By Matt Sapp
Six years ago Harvey Cox wrote a book called The Future of Faith. In it he argues that we are going through a great religious transition from the Age of Belief to the Age of the Spirit. Generally, he says, contemporary culture is moving from a religiosity governed by particular beliefs about God toward a religiosity that’s more at home embracing religious mystery. “The experience of the divine is displacing theories about it,” he writes.
Cox quotes Albert Einstein as saying,
“The most beautiful emotion we can experience is the mysterious. It is the fundamental emotion that stands at the cradle of all true art and science. He to whom this emotion is a stranger, who can no longer wonder and stand rapt in awe, is as good as dead, a snuffed out candle.“
I think Harvey Cox is right about a great religious transition, and there are no transitions quite as grand as the earth-sweeping shifts from one season to the next.
As summer gives way to fall, it’s an appropriate time to stand “rapt in awe” and wonder at the mystery of the seasons and the God who governs them.
We know how the seasons work, of course. It is not entirely a mystery. We know why the days get shorter and the air gets colder in the fall. Scientists can explain how temperature and light interact with trees to make the leaves change colors.
These explanations, however, do not take the mystery or the awe from the scale of these grand transitions. It does not take the wonder out of delicate processes that repeat themselves with such precision and regularity.
The changing of the seasons inspires a certain delight in me, and I know I’m not alone. Those of you pining for pumpkin spice lattes, warm sweaters, and the smell of roaring fires drifting up through neighborhood chimneys know what I’m talking about.
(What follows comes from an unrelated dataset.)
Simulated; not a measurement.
{"title": "H dissolved in TiB₂, between its sites and at its vacancies", "series": ["H in conducting borides, oxides and phosphides, at vacancies", "H in conducting borides, oxides and phosphides, between the sites", "Light impurities in TiB₂, at B vacancies", "Light impurities in TiB₂, at Ti vacancies", "Light impurities in TiB₂, between the sites"], "method": "Plane-wave PAW DFT in VASP 6.6.1, in a neutral periodic cell of the ideal crystal, of fixed size, with no spin–orbit coupling. The supercells have no spin, though PBEsol tested the guest's main structures for a moment. The learned potentials PET-OMat-S 1.0 and PET-MAD-S 1.6 proposed structures and shaped the optimiser's steps, and give none of the values. r²SCAN relaxed them with quicker settings: a coarse 2×2×2 k-mesh, a smearing of 0.2 eV, a cutoff of 400 eV, and softer PAW datasets, some with fewer semicore shells. Those also gave the guest's force constants, by central differences with the host held still. Its final energies are single points at 500 eV, with the recommended or harder datasets, on a 5×5×5 mesh in the coarse mesh's density (Harris's energy), extrapolated from a smearing of 0.1 eV to none. For those each structure was given any symmetry that it had within 0.1 Å, and stretched to those datasets' lattice, which was relaxed at 800 eV. r²SCAN+rVV10, PBEsol and RPBE gave single points at those structures on the coarse mesh, stretched to each one's own lattice (for r²SCAN+rVV10 only to first order, by the pressure), and take r²SCAN's correction for the mesh and its force constants. Each relaxed its own gases and elements.", "search": "Each potential relaxed the guest from starts all over the crystal and within 2.8 Å of each vacancy, and shook the lowest forms. Forms with a neighbour of another element in the vacancy, and the guest at that neighbour's site, were also sought. r²SCAN screened the unlike low ones by single points, and relaxed the likeliest. A lower form can be missed, and the guest meets no other defect or guest. Of 20 random cases that were searched again, harder and from another seed but with the same potentials, the 17 that have ended gave no lower interstitial, and one trap that was 0.04 eV lower.", "definitions": "A solution energy is that of putting one guest atom in the crystal, in the lowest form found, and is positive where that costs energy. It's static unless it has the zero-point energies, of the guest and the gas alone. At a vacancy the guest may take the empty site or lie beside it, and the removed atom joins its own pure element (α-rhombohedral B; hexagonal close-packed Ti), so those energies are lower in a crystal that is poor in that element, and the sites are not for one equilibrium. A binding energy is that gained when an interstitial guest meets a vacancy that is already there. A solubility is the guests per host atom in equilibrium with 1 bar of each named gas, for an ideal gas and guests that don't meet. Above about −2 it only says how far the guest's activity must fall for the solution to be dilute, and any compound that the guest forms with the host would cap it. Values at a temperature count the guest's own harmonic vibrations and its equivalent places, but not the host's vibrations, expansion, melting or changes of phase, which can be worth a decade or two. A relaxation volume is by how much the defect would swell a free crystal, from the cell's pressure. The strain energy is roughly what that swelling would release, and hasn't been taken off.", "known_errors": "We found no sound measurement for this sort of guest and host, so these values are unchecked. In tests, a still finer mesh moved solution and binding energies by up to 0.07 eV (6%) in eight cases, harder datasets at 600 eV by up to 0.04 eV (1%) in six, and a self-consistent density moved five solution energies by up to 0.03 eV (1%). Seventeen metals' vacancies were within 3% of a second program's. The fine mesh's own correction can be 0.6 eV (20 to 60%), so the other methods, which borrow it, aren't wholly independent. The cell's size wasn't tested. Relaxation volumes come from the coarse mesh, and were up to 12% off for five interstitials, but 3 Å³ (half) for copper's vacancy.", "host": {"name": "TiB₂", "structure": "AlB₂ type", "space_group": "P6/mmm (191)", "r²SCAN lattice constants, Å": [3.027, 3.027, 3.228], "r²SCAN bulk modulus, under a uniform stretch with no relaxation, GPa": 262, "supercell": "192 sites, about 12 Å or more from their images", "formation energy, eV per atom": {"r²SCAN": -1.12, "r²SCAN+rVV10": -1.13, "PBEsol": -1.12, "RPBE": -1.03}, "r²SCAN mean Bader charges, e": {"Ti": 1.51, "B": -0.75}}, "forms": {"as an interstitial": {"solution energy, eV": {"from H₂ gas": {"static": {"r²SCAN": 1.54, "r²SCAN+rVV10": 1.5, "PBEsol": 1.24, "RPBE": 1.59}, "with zero-point energies": {"r²SCAN": 1.65, "r²SCAN+rVV10": 1.61, "PBEsol": 1.36, "RPBE": 1.7}}}, "agreement": "r²SCAN, r²SCAN+rVV10, PBEsol and RPBE put the static solution energy from H₂ gas from 1.24 to 1.59 eV, a spread of 23% of r²SCAN's value.", "log₁₀ of the solubility in this form": {"under H₂": {"100 °C": {"r²SCAN": -25.0, "r²SCAN+rVV10": -24.5, "PBEsol": -21.0, "RPBE": -25.7}, "400 °C": {"r²SCAN": -15.4, "r²SCAN+rVV10": -15.1, "PBEsol": -13.2, "RPBE": -15.8}, "800 °C": {"r²SCAN": -11.0, "r²SCAN+rVV10": -10.8, "PBEsol": -9.6, "RPBE": -11.2}}}, "r²SCAN's lowest form": {"form": "The guest lies 1.38 Å from the nearest site, which is one of B.", "guest's nearest atoms' distances, Å": {"B": [1.41], "Ti": [1.8, 1.8, 1.8]}, "guest's Bader charge, e": -0.48, "guest's Bader volume, Å³": 3.2, "quanta of the guest's vibrations, meV": [117, 191, 191], "relaxation volume, Å³": 2.0, "strain energy of the fixed cell, eV": 0.0, "atoms around the guest (x y z from it, Å)": "B 0.00 0.00 1.41; Ti -1.55 -0.89 -0.23; Ti 1.55 -0.89 -0.23; Ti 0.00 1.79 -0.23; B 0.00 0.00 -1.88; B -1.53 0.89 1.41; B 1.53 0.89 1.41; B 0.00 -1.77 1.41; B -1.52 0.88 -1.85; B 1.52 0.88 -1.85; B 0.00 -1.75 -1.85; B 3.03 0.00 1.39; B -3.03 0.00 1.39; B -1.52 2.63 1.39; B 1.52 2.63 1.39; B 1.52 -2.63 1.39; B -1.52 -2.63 1.39; Ti -1.52 -0.88 3.00; Ti 1.52 -0.88 3.00; Ti 0.00 1.75 3.00"}}, "at the B vacancy": {"lone vacancy's formation energy, eV": {"r²SCAN": 3.24, "r²SCAN+rVV10": 3.29, "PBEsol": 3.38, "RPBE": 3.1}, "solution energy, with the making of the vacancy, eV": {"from H₂ gas": {"static": {"r²SCAN": 3.05, "r²SCAN+rVV10": 3.05, "PBEsol": 2.95, "RPBE": 3.03}, "with zero-point energies": {"r²SCAN": 3.11, "r²SCAN+rVV10": 3.11, "PBEsol": 3.01, "RPBE": 3.09}}}, "binding energy, eV": {"static": {"r²SCAN": 1.74, "r²SCAN+rVV10": 1.74, "PBEsol": 1.67, "RPBE": 1.66}, "with zero-point energies": {"r²SCAN": 1.79, "r²SCAN+rVV10": 1.8, "PBEsol": 1.73, "RPBE": 1.71}}, "agreement": "r²SCAN, r²SCAN+rVV10, PBEsol and RPBE put the static binding energy from 1.66 to 1.74 eV, a spread of 5% of r²SCAN's value.", "log₁₀ of the vacancies per host atom that would trap half of the guests": {"100 °C": {"r²SCAN": -24.8, "r²SCAN+rVV10": -24.9, "PBEsol": -24.0, "RPBE": -23.8}, "400 °C": {"r²SCAN": -14.2, "r²SCAN+rVV10": -14.2, "PBEsol": -13.7, "RPBE": -13.6}, "800 °C": {"r²SCAN": -9.2, "r²SCAN+rVV10": -9.3, "PBEsol": -8.9, "RPBE": -8.9}}, "in r²SCAN": {"form": "The guest is on a site of B, 0.66 Å from its centre.", "guest's nearest atoms' distances, Å": {"B": [1.3]}, "guest's Bader charge, e": -0.54, "guest's Bader volume, Å³": 4.2, "quanta of the guest's vibrations, meV": [76, 119, 197], "relaxation volume, Å³": 0.0, "strain energy of the fixed cell, eV": 0.0, "atoms around the guest (x y z from it, Å)": "B 0.00 -1.25 0.34; Ti -1.51 -0.32 -1.25; Ti 1.51 -0.32 -1.25; B -1.55 1.45 0.36; B 1.55 1.45 0.36; Ti -1.52 -0.32 1.96; Ti 1.52 -0.32 1.96; B 1.52 -2.07 0.35; B -1.52 -2.07 0.35; Ti 0.00 2.30 -1.24; B 0.00 0.55 -2.85; Ti 0.00 2.30 1.95; B 3.02 0.56 0.35; B -3.02 0.56 0.35; B 0.00 -1.20 -2.87; Ti 0.00 -2.95 -1.27; B 3.03 -1.19 0.35; B -3.03 -1.19 0.35"}}, "at the Ti vacancy": {"lone vacancy's formation energy, eV": {"r²SCAN": 5.18, "r²SCAN+rVV10": 5.31, "PBEsol": 5.62, "RPBE": 4.94}, "solution energy, with the making of the vacancy, eV": {"from H₂ gas": {"static": {"r²SCAN": 5.55, "r²SCAN+rVV10": 5.63, "PBEsol": 5.68, "RPBE": 5.4}, "with zero-point energies": {"r²SCAN": 5.61, "r²SCAN+rVV10": 5.7, "PBEsol": 5.75, "RPBE": 5.47}}}, "binding energy, eV": {"static": {"r²SCAN": 1.17, "r²SCAN+rVV10": 1.18, "PBEsol": 1.18, "RPBE": 1.13}, "with zero-point energies": {"r²SCAN": 1.22, "r²SCAN+rVV10": 1.23, "PBEsol": 1.23, "RPBE": 1.18}}, "agreement": "r²SCAN, r²SCAN+rVV10, PBEsol and RPBE put the static binding energy from 1.13 to 1.18 eV, a spread of 4% of r²SCAN's value.", "log₁₀ of the vacancies per host atom that would trap half of the guests": {"100 °C": {"r²SCAN": -17.4, "r²SCAN+rVV10": -17.5, "PBEsol": -17.5, "RPBE": -16.9}, "400 °C": {"r²SCAN": -10.1, "r²SCAN+rVV10": -10.2, "PBEsol": -10.2, "RPBE": -9.8}, "800 °C": {"r²SCAN": -6.8, "r²SCAN+rVV10": -6.8, "PBEsol": -6.8, "RPBE": -6.6}}, "in r²SCAN": {"form": "The guest lies 1.42 Å from the nearest site, which is one of B. Site with no atom of its own within 0.7 Å: Ti (1.5 Å from the guest).", "guest's nearest atoms' distances, Å": {"B": [1.38]}, "guest's Bader charge, e": -0.29, "guest's Bader volume, Å³": 3.8, "quanta of the guest's vibrations, meV": [114, 136, 155], "relaxation volume, Å³": -1.4, "strain energy of the fixed cell, eV": 0.0, "atoms around the guest (x y z from it, Å)": "B -0.24 -0.14 1.36; B -0.24 -0.14 -1.83; Ti -1.76 0.73 -0.22; Ti -0.25 -1.89 -0.22; B -0.25 1.62 1.41; B 1.28 -1.03 1.41; B -0.25 1.60 -1.83; B 1.26 -1.02 -1.83; B -1.78 -1.03 1.41; B -1.77 -1.02 -1.85; B 1.25 2.46 1.37; B 2.76 -0.14 1.37; B 1.25 2.46 -1.81; B 2.75 -0.14 -1.81; Ti 1.26 0.73 3.00; B -1.77 2.47 1.40; B 1.26 -2.77 1.40; Ti -0.25 3.33 -0.22; Ti 2.76 -1.89 -0.22; B 2.75 1.59 1.37"}}}, "run_times": ["a perfect crystal, relaxed in r²SCAN in VASP, 4 runs (2 to 12 atoms): 85 to 417 s each on 32 vCPUs (AMD EPYC, Intel Xeon).", "a perfect crystal, relaxed in PBEsol in VASP, 3 runs (2 to 12 atoms): 95 to 209 s each on 32 vCPUs (AMD EPYC, Intel Xeon).", "a perfect crystal, relaxed in RPBE in VASP, 3 runs (2 to 12 atoms): 65 to 324 s each on 32 vCPUs (AMD EPYC, Intel Xeon).", "a perfect crystal, relaxed in r²SCAN+rVV10 in VASP, 3 runs (2 to 12 atoms): 88 to 400 s each on 32 vCPUs (AMD EPYC, Intel Xeon).", "a reference gas, relaxed in r²SCAN in VASP, with its vibrations (2 atoms): 197 s on 16 vCPUs (AMD EPYC).", "a reference gas, relaxed in PBEsol in VASP, with its vibrations (2 atoms): 195 s on 16 vCPUs (AMD EPYC).", "a reference gas, relaxed in RPBE in VASP, with its vibrations (2 atoms): 90 s on 16 vCPUs (AMD EPYC).", "a reference gas, relaxed in r²SCAN+rVV10 in VASP, with its vibrations (2 atoms): 550 s on 16 vCPUs (AMD EPYC).", "single points in r²SCAN and r²SCAN+rVV10 in VASP, with Bader charges by critic2, and r²SCAN's levels on the fine mesh, 8 runs (191 to 193 atoms): 3,736 to 7,945 s each on 32 vCPUs (AMD EPYC, Intel Xeon).", "a PBEsol single point in VASP, on the coarse mesh, 8 runs (191 to 193 atoms): 789 to 1,499 s each on 16 vCPUs (AMD EPYC, Intel Xeon).", "a RPBE single point in VASP, on the coarse mesh, 8 runs (191 to 193 atoms): 818 to 1,537 s each on 16 vCPUs (AMD EPYC, Intel Xeon).", "a search for forms and paths with the learned potential PET-OMat-S 1.0, which only proposes structures (193 atoms): 787 s on 8 vCPUs (AMD EPYC).", "a search for forms and paths with the learned potential PET-MAD-S 1.6, which only proposes structures (193 atoms): 4,449 s on 8 vCPUs (AMD EPYC).", "the choice of the next runs, with any further paths from the learned potential PET-OMat-S 1.0, 4 runs: 2 to 412 s each on 4 vCPUs (AMD EPYC).", "a r²SCAN single point in VASP, to screen a proposed structure, 13 runs (192 to 193 atoms): 555 to 1,004 s each on 16 vCPUs (AMD EPYC, Intel Xeon).", "a r²SCAN relaxation in VASP, with the guest's force constants, 6 runs (192 to 193 atoms): 1,708 to 3,521 s each on 32 vCPUs (AMD EPYC, Intel Xeon).", "a r²SCAN search for a saddle in VASP, with the guest's force constants and a descent to its ends, 2 runs (193 atoms): 3,780 to 5,203 s each on 32 vCPUs (AMD EPYC).", "PBEsol single points in VASP, with and without spin, 4 runs (192 to 193 atoms): 2,126 to 2,352 s each on 16 vCPUs (AMD EPYC, Intel Xeon).", "a search for single sites' forms with the learned potential PET-MAD-S 1.6, which only proposes structures, 2 runs (191 atoms): 894 to 1,036 s each on 4 vCPUs (AMD EPYC).", "a search for single sites' forms with the learned potential PET-OMat-S 1.0, which only proposes structures, 2 runs (191 atoms): 666 to 718 s each on 4 vCPUs (AMD EPYC).", "a r²SCAN relaxation in VASP, 2 runs (191 atoms): 921 to 1,035 s each on 32 vCPUs (AMD EPYC, Intel Xeon).", "a search for the guest's forms at a vacancy with the learned potential PET-OMat-S 1.0, which only proposes structures, 4 runs (192 atoms): 356 to 561 s each on 8 vCPUs (AMD EPYC).", "a search for the guest's forms at a vacancy with the learned potential PET-MAD-S 1.6, which only proposes structures, 2 runs (192 atoms): 449 to 465 s each on 8 vCPUs (AMD EPYC).", "a single point in VASP, with no result as it stopped with an error: 10,675 s on 32 vCPUs (AMD EPYC)."]}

As much as I dislike winter (is hate too strong a word?), the first day when the air turns from crisp to biting and the warming rays of fall have lost their last vestiges of heat inspires a sense of awe in me, even as I hunker down and wait for spring.
So as summer gives way to fall, here are a few things we can learn from the changing of the seasons.
Seasons remind us that change isn’t bad, especially when we’re prepared for it. Seasons are the epitome of predictable change. We know what kind of change to expect with seasons. Seasons remind us that there are rhythms to life, cycles of existence, and that we’re intimately connected to them.
The changing seasons bring new opportunities and new experiences, even as they may bring some new challenges. But the challenges of change usually come when change catches us off guard—like a winter storm without a snow shovel or a cold night before the wood has been brought in.
When we’re well prepared change is something to look forward to. When the wood is gathered and the snow shovel is ready, the challenge of winter fades. It can even be fun if the sled is ready too.
Seasons remind us that change is impossible to avoid. Change comes whether we like it or not.
Change comes to our bodies and our families—and to our churches—as time goes by. Seasons remind us of the inevitable and steady passage of time. Every season gives us a chance to change with it. It’s silly to leave our beach towels packed away and our winter coats on when summer comes.
Seasons remind us of the presence of powerful forces beyond our control. There is both mystery and order to the way the world works. As mentioned, some of it we understand and some of it will always be too big for us. The order and predictability of the seasons is reassuring in a world that doesn’t always make sense. And the mystery and grandeur of seasonal change inspires a sense of awe and wonder that keeps us from becoming what Einstein might call snuffed out candles.